Use Format when you want to read or diff JSON. Use Minify when you need to ship it over the wire and every byte costs. Use Validate to confirm well-formedness without changing the output. The most common JSON mistakes are trailing commas, single-quoted strings, unquoted keys, and stray commas after the last element — all of which produce clear errors with this tool.
Because the tool is client-side only, pasting sensitive JSON (auth payloads, user records, API responses with PII) is safe. The input is kept in a URL hash when it’s small enough to encode, so you can bookmark a formatted view — but URL hashes are never transmitted in HTTP requests, so the data stays on your device.

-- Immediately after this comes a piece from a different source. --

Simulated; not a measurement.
{"material": "amorphous Hf₀.₅Sc₀.₅O₁.₂₇N₀.₃₂ on GaN", "family": "amorphous insulators on GaN and silicon carbide", "design": {"channel": "GaN", "host": "Sc", "guest": "Hf", "share": 0.5, "nitrogen": 0.2}, "what": "one periodic stack of amorphous Hf₀.₅Sc₀.₅O₁.₂₇N₀.₃₂ and GaN(0001), with two interfaces", "formula": "Ga120Hf21Sc21H18N135O60", "method": "Quenched from the melt with the learned potential PET-MAD, and partly relaxed in r²SCAN with the channel's inner planes held. The barriers use this stack's line-up, HSE06 edges for the channel, and dielectric-dependent PBE0 edges for the vibrating glass. The channel is two mirrored halves, whose backs are capped with hydrogen and face each other across a gap.", "check_against_measurements": {"summary": "Barriers for holes were compared with 18 photoemission values from three groups, mostly of simple oxides on GaN. A change of insulator within one group's values was 0.63 eV off, against 1.03 eV for predicting no change, but among the metal oxides alone it was hardly better than predicting no change. Barriers for electrons failed the same check (1.6 eV off, no better than no change), and oxynitrides, the interface's own dipole and the other properties are unchecked.", "properties": {"barrier for holes": {"bar": "missed, with an error in a change of 0.63 eV, where 0.5 was allowed and predicting no change gives 1.03", "least_change_taken_as_resolved": "0.65 eV"}}, "failed": {"barrier for electrons": "an error in a change of 1.63 eV, against a bar of 0.50 and 1.60 for predicting no change"}}, "known_limit": "Against 12 measured cases on GaN and SiC, ten of this method's conduction edges were within about 0.8 eV, as often high as low. MgO's was about 3 eV too low, and that of an oxide of Al and Ti 1.5 eV too high. So a change in the barrier for electrons between insulators was no better than predicting none.", "caveats": ["By our own rule, a cell is partly crystallised if its cations' strongest Bragg peak is over half a perfect crystal's. Glassy ones have 0.15 to 0.4 of it, and some lie between.", "The hybrid's gaps of these glasses can miss those of real films by about 2 eV either way. Silica's is 9.9 eV against a measured 8.9 (Afanas'ev and Stesmans, 2000), and MgO's barriers on GaN are 2.3 eV for holes and 0.1 for electrons, against a measured 1.2 and 2.8 (Supardan and colleagues, 2019)."], "against_photoemission": "This very pair wasn't compared. In the check's HfO₂ on GaN, the barrier for holes is 0.31 eV above the median of 2 series of measurements (whose values span 1.3 eV). Nitrogen moves the valence edge, and this design may miss by another amount.", "quench_ps": 13.8, "partly_crystallised": false, "strongest_bragg_peak_of_the_cations": 0.265, "barriers_ev": {"electrons": 1.185, "holes": 0.376}, "r2scan_gap_at_one_k_point_ev": 2.244, "largest_force_left_ev_angstrom": 0.094, "structure_from_learned_potential": {"lattice_angstrom": [[9.567, 5.524, 0.0], [-9.567, 5.524, 0.0], [0.0, 0.0, 44.602]], "sites_fractional": [["Ga", 0.9921, 0.5001, 0.6281], ["Ga", 0.1606, 0.8336, 0.6289], ["Ga", 0.9959, 0.0003, 0.6298], ["Ga", 0.1637, 0.334, 0.6289], ["Ga", 0.3289, 0.6682, 0.629], ["Ga", 0.3324, 0.1694, 0.6275], ["Ga", 0.4976, 0.5016, 0.6276], ["Ga", 0.6646, 0.8365, 0.6296], ["Ga", 0.4964, 0.9989, 0.629], ["Ga", 0.6649, 0.3345, 0.6277], ["Ga", 0.8294, 0.668, 0.6279], ["Ga", 0.8304, 0.1644, 0.6303], ["N", 0.161, 0.6668, 0.615], ["N", 0.3303, 0.9997, 0.615], ["N", 0.1661, 0.1699, 0.6146], ["N", 0.3288, 0.5017, 0.6151], ["N", 0.4945, 0.8329, 0.615], ["N", 0.4989, 0.3349, 0.6141], ["N", 0.6623, 0.6689, 0.6137], ["N", 0.8314, 0.0016, 0.6144], ["N", 0.6642, 0.1647, 0.6153], ["N", 0.8288, 0.4995, 0.6137], ["N", 0.9979, 0.8357, 0.6142], ["N", 0.9959, 0.3332, 0.6156], ["Ga", 0.1662, 0.667, 0.5709], ["Ga", 0.3329, 0.9996, 0.5708], ["Ga", 0.1661, 0.1669, 0.5708], ["Ga", 0.3326, 0.5001, 0.5708], ["Ga", 0.4999, 0.8332, 0.571], ["Ga", 0.5, 0.3336, 0.5704], ["Ga", 0.6665, 0.6675, 0.5706], ["Ga", 0.8334, 0.0003, 0.571], ["Ga", 0.6668, 0.1659, 0.571], ["Ga", 0.8327, 0.5, 0.5702], ["Ga", 0.9999, 0.834, 0.5708], ["Ga", 0.9991, 0.3328, 0.5711], ["N", 0.0, 0.5, 0.5565], ["N", 0.1667, 0.8333, 0.5565], ["N", 0.0, 0.0, 0.5565], ["N", 0.1667, 0.3333, 0.5565], ["N", 0.3333, 0.6667, 0.5565], ["N", 0.3333, 0.1667, 0.5565],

Frequently asked questions
Is my JSON sent to your servers?
No. All parsing, formatting, and validation runs in your browser. The JSON you paste never leaves your device.
Can I format a very large JSON file?
Yes, up to your browser’s memory limits. Files in the tens of megabytes work in modern browsers; multi-hundred-megabyte payloads may freeze the tab briefly while parsing. For files that size, prefer a CLI tool like jq.
What JSON version is supported?
Strict JSON as defined by RFC 8259. Keys must be quoted, no trailing commas, no comments.
Does this handle JSON with comments (JSONC)?
No. Only strict JSON. A JSON5/JSONC formatter is planned as a separate tool.
Can I bookmark a formatted result?
Yes, for small inputs. The input is encoded into the URL hash when it’s under about 10KB. The hash stays on your device and is not sent to any server.